The next year, Clark met that need, founding Munch & Music, one of the longest running and most popular events on Bend's cultural scene. On Thursday, the series' 22nd season kicks off with a concert by the Jamaican reggae act Live Wyya (see “If you go” and schedule).
Live Wyya is an authentic reggae band, adept at pumping out the bouncy island vibes and fronted by Tafadzwa “Katt” Del-Ali, who has toured through Central Oregon as a solo act many times before.
But if you've been to Munch & Music, you know that while music is the focal point of the event, it is hardly the only thing going on. For many, it's a sideshow, a soundtrack to a see-and-be-seen scene like few others in this region.

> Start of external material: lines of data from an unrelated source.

Properties predicted by machine learning for possibly hypothetical materials (not simulated directly):

ML-r2SCAN+rVV10 predicts that ordered Sr₀.₆₂₅Ca₀.₃₇₅S (space group R3̄m) has a predicted aV (lowest direct gap) of 2.16 eV.
ML-DFT-r2SCAN predicts that La2AgCsS5 (space group Pnma) has a predicted aV (lowest direct gap) of 0.26 eV.
ML-DFT-r2SCAN gives TiAcKO₄ (space group P4/nmm) a predicted aV (lowest direct gap) of -2.13 eV.
ML-DFT-r2SCAN predicts that MgNd₇Sb₇S₂₂ (space group Cmce) (remark: 4f levels left out) has a predicted aV (lowest direct gap) of 2.59 eV.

Predictions of a model fitted to DFT for materials that may not exist (not first-principles results):

1. AcYS3 [R3c]: ML-r²SCAN mean acoustic wave velocity 2.53 km s⁻¹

Munch & Music is a community gathering, where families lay out blankets and bop along, and babies test boundaries by trying to bolt off those blankets for the park's soft green grass. It's where many local teenagers first feel out newfound freedoms in a setting deemed safe enough by Mom and Dad for a parent-less excursion with friends. And for the kids in between babies and teens, there's a play area with plenty of places to bounce out their abundant energy. (Reminder: Dogs are not allowed.)
There is business done here, too. A bunch of food vendors line the park's walkways, offering the kinds of foods you usually find in a mobile kitchen. Deschutes Brewery beer is available for purchase in an enclosed beer garden. Other booths set up here and there in hopes that you'll take an interest in what they're up to.
But back to the center of all the action. Each year, Clark and his C3 Events company book six artists to come to a central spot in Bend and play for free. They take great care to brew up a cosmopolitan blend; this year's globetrotting lineup finds reggae, Russian rock 'n' roll, Portland funk-rock and classic American blues tucked around a couple of '80s hitmakers.
The common thread, of course, is music — music that, for six summer Thursdays, turns Bend's Drake Park into a community dance floor where all are welcome.